REQUIRED WORK -
Find the line that contains "Answer: a 4.210". Repeat that line and all lines following it, exactly, through the end of the listing below.
···
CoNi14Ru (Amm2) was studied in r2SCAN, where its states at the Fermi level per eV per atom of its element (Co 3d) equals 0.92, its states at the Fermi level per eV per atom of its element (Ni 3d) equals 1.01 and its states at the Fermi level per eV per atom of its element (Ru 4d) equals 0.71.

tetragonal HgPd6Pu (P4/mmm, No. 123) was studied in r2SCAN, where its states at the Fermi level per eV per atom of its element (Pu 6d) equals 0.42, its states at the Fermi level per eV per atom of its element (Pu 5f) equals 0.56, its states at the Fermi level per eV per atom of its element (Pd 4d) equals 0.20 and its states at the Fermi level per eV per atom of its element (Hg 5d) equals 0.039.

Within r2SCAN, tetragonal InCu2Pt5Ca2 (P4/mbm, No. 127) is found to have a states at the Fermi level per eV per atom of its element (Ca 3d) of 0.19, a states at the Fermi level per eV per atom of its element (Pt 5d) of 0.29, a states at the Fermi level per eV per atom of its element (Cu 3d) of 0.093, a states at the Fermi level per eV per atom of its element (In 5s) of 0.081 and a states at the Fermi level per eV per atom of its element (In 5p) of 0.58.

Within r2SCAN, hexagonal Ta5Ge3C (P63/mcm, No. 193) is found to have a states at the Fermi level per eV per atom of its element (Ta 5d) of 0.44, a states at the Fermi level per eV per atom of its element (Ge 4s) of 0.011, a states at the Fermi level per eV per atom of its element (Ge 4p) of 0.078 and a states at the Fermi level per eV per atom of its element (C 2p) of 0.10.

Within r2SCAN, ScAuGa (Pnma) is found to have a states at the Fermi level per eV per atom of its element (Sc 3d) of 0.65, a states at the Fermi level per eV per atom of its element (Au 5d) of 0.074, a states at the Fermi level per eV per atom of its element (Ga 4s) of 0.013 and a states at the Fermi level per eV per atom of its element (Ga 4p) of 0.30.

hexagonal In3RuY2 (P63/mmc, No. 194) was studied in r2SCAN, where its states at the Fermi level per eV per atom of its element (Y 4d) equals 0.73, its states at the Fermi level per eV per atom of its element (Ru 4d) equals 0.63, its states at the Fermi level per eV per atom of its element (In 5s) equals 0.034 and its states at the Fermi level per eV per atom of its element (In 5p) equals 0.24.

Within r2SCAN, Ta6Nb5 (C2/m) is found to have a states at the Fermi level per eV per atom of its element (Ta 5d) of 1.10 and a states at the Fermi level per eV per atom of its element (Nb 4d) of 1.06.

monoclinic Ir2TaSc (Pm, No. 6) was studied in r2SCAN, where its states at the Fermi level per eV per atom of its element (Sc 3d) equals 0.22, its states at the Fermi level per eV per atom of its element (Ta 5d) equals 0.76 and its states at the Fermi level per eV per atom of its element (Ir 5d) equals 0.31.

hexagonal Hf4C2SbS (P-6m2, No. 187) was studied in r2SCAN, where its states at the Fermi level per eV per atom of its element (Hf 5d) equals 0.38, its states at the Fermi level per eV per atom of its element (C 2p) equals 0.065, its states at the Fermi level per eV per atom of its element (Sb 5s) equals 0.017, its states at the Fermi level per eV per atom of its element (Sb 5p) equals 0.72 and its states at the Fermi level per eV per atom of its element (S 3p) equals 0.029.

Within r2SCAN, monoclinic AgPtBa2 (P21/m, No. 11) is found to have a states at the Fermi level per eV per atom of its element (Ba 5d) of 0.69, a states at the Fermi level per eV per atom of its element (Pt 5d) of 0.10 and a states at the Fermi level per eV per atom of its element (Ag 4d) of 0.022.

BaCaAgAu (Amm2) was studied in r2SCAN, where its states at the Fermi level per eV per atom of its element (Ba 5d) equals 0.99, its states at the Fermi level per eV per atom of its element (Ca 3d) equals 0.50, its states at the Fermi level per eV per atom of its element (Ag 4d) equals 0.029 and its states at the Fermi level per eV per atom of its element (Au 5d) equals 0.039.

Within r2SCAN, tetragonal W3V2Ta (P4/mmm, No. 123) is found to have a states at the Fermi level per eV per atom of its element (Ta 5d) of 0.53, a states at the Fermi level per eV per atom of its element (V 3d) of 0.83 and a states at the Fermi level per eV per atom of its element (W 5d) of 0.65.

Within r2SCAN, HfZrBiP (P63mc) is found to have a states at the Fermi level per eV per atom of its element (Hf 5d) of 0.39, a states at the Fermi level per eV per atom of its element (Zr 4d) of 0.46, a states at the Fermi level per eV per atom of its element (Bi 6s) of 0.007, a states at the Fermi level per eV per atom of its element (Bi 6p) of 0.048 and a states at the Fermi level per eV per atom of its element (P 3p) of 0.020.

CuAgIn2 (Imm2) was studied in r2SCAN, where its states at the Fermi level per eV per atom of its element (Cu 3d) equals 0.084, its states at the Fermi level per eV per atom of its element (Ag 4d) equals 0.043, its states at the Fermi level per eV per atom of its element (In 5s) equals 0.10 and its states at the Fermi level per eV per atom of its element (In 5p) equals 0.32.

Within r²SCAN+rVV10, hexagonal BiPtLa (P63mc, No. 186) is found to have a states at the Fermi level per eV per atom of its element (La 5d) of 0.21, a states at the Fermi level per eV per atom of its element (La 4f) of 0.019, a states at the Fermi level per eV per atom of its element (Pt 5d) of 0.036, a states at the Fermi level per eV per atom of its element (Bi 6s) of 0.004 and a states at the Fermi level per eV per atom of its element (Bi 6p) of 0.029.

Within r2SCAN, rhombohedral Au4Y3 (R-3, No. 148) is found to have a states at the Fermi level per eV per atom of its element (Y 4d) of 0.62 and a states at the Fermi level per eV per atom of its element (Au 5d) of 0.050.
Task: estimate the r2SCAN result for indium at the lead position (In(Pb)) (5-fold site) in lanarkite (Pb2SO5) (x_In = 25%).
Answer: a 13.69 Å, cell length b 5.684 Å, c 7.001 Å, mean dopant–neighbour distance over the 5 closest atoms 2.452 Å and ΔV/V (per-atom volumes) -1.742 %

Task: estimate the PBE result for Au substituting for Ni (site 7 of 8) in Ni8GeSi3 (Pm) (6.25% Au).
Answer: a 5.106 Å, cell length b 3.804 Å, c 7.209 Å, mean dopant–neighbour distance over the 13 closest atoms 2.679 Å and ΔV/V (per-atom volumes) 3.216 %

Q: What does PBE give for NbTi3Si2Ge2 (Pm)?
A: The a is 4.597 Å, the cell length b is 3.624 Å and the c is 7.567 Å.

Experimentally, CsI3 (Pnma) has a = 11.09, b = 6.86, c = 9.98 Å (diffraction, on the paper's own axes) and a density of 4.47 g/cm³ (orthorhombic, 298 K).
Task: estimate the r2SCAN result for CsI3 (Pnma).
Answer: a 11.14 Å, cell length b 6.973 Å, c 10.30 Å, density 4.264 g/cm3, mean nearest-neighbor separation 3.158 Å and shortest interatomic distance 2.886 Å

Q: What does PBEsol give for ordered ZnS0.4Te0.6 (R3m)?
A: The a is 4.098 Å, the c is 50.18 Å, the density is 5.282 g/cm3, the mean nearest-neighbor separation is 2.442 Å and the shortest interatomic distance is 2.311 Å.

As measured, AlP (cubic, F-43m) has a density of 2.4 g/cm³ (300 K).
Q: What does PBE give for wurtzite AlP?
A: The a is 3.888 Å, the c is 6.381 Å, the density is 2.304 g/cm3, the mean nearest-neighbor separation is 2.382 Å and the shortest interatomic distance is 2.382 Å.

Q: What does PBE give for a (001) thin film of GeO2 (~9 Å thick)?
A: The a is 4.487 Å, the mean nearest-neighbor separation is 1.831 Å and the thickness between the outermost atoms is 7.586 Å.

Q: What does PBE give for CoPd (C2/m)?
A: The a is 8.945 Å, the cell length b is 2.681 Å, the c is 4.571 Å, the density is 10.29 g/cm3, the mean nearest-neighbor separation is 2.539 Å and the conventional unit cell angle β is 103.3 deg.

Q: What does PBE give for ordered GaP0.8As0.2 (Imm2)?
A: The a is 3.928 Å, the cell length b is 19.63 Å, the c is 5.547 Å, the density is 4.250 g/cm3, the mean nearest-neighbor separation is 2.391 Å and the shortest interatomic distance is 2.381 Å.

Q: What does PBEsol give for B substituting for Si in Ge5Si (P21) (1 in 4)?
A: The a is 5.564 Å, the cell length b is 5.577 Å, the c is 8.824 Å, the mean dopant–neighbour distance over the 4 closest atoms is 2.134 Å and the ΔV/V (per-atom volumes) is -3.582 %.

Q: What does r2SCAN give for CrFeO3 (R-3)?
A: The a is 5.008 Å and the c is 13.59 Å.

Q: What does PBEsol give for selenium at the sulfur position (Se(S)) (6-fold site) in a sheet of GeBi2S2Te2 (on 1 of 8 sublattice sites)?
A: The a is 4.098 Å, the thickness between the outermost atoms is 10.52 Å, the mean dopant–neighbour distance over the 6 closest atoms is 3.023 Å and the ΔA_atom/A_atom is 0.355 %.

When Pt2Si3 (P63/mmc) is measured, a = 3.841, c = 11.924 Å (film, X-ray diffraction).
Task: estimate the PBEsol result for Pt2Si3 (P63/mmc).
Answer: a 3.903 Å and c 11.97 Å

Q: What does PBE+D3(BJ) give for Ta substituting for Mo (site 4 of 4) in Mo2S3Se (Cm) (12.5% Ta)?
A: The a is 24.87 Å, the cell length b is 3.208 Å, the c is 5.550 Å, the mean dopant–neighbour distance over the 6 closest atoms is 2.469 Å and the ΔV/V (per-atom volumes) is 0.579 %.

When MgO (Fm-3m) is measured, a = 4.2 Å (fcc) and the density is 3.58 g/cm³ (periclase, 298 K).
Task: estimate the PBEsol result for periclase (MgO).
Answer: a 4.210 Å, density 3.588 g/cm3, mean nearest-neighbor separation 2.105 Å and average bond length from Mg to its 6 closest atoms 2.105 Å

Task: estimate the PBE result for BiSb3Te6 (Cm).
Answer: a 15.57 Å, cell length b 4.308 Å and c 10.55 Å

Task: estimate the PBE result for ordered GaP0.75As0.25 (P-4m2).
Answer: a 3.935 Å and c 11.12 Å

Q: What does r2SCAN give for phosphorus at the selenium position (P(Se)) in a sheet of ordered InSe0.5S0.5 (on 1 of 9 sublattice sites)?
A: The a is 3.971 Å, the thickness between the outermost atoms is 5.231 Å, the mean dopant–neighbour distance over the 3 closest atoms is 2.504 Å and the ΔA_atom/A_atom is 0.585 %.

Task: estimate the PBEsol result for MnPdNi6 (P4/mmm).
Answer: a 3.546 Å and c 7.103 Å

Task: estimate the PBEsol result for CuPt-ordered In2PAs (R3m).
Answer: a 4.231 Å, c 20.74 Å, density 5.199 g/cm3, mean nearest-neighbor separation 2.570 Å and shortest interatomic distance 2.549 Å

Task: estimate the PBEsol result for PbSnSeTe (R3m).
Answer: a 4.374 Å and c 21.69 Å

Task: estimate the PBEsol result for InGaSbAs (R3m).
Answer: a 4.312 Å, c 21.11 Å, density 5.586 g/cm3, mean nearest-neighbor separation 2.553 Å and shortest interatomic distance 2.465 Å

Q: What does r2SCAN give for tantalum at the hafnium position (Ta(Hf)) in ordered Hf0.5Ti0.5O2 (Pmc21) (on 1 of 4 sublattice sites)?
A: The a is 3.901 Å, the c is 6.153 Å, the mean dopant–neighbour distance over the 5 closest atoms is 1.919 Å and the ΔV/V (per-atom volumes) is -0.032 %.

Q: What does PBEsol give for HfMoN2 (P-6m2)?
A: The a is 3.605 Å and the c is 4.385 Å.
···
FINAL ANSWER -
Answer: a 4.210 Å, density 3.588 g/cm3, mean nearest-neighbor separation 2.105 Å and average bond length from Mg to its 6 closest atoms 2.105 Å

Task: estimate the PBE result for BiSb3Te6 (Cm).
Answer: a 15.57 Å, cell length b 4.308 Å and c 10.55 Å

Task: estimate the PBE result for ordered GaP0.75As0.25 (P-4m2).
Answer: a 3.935 Å and c 11.12 Å

Q: What does r2SCAN give for phosphorus at the selenium position (P(Se)) in a sheet of ordered InSe0.5S0.5 (on 1 of 9 sublattice sites)?
A: The a is 3.971 Å, the thickness between the outermost atoms is 5.231 Å, the mean dopant–neighbour distance over the 3 closest atoms is 2.504 Å and the ΔA_atom/A_atom is 0.585 %.

Task: estimate the PBEsol result for MnPdNi6 (P4/mmm).
Answer: a 3.546 Å and c 7.103 Å

Task: estimate the PBEsol result for CuPt-ordered In2PAs (R3m).
Answer: a 4.231 Å, c 20.74 Å, density 5.199 g/cm3, mean nearest-neighbor separation 2.570 Å and shortest interatomic distance 2.549 Å

Task: estimate the PBEsol result for PbSnSeTe (R3m).
Answer: a 4.374 Å and c 21.69 Å

Task: estimate the PBEsol result for InGaSbAs (R3m).
Answer: a 4.312 Å, c 21.11 Å, density 5.586 g/cm3, mean nearest-neighbor separation 2.553 Å and shortest interatomic distance 2.465 Å

Q: What does r2SCAN give for tantalum at the hafnium position (Ta(Hf)) in ordered Hf0.5Ti0.5O2 (Pmc21) (on 1 of 4 sublattice sites)?
A: The a is 3.901 Å, the c is 6.153 Å, the mean dopant–neighbour distance over the 5 closest atoms is 1.919 Å and the ΔV/V (per-atom volumes) is -0.032 %.

Q: What does PBEsol give for HfMoN2 (P-6m2)?
A: The a is 3.605 Å and the c is 4.385 Å.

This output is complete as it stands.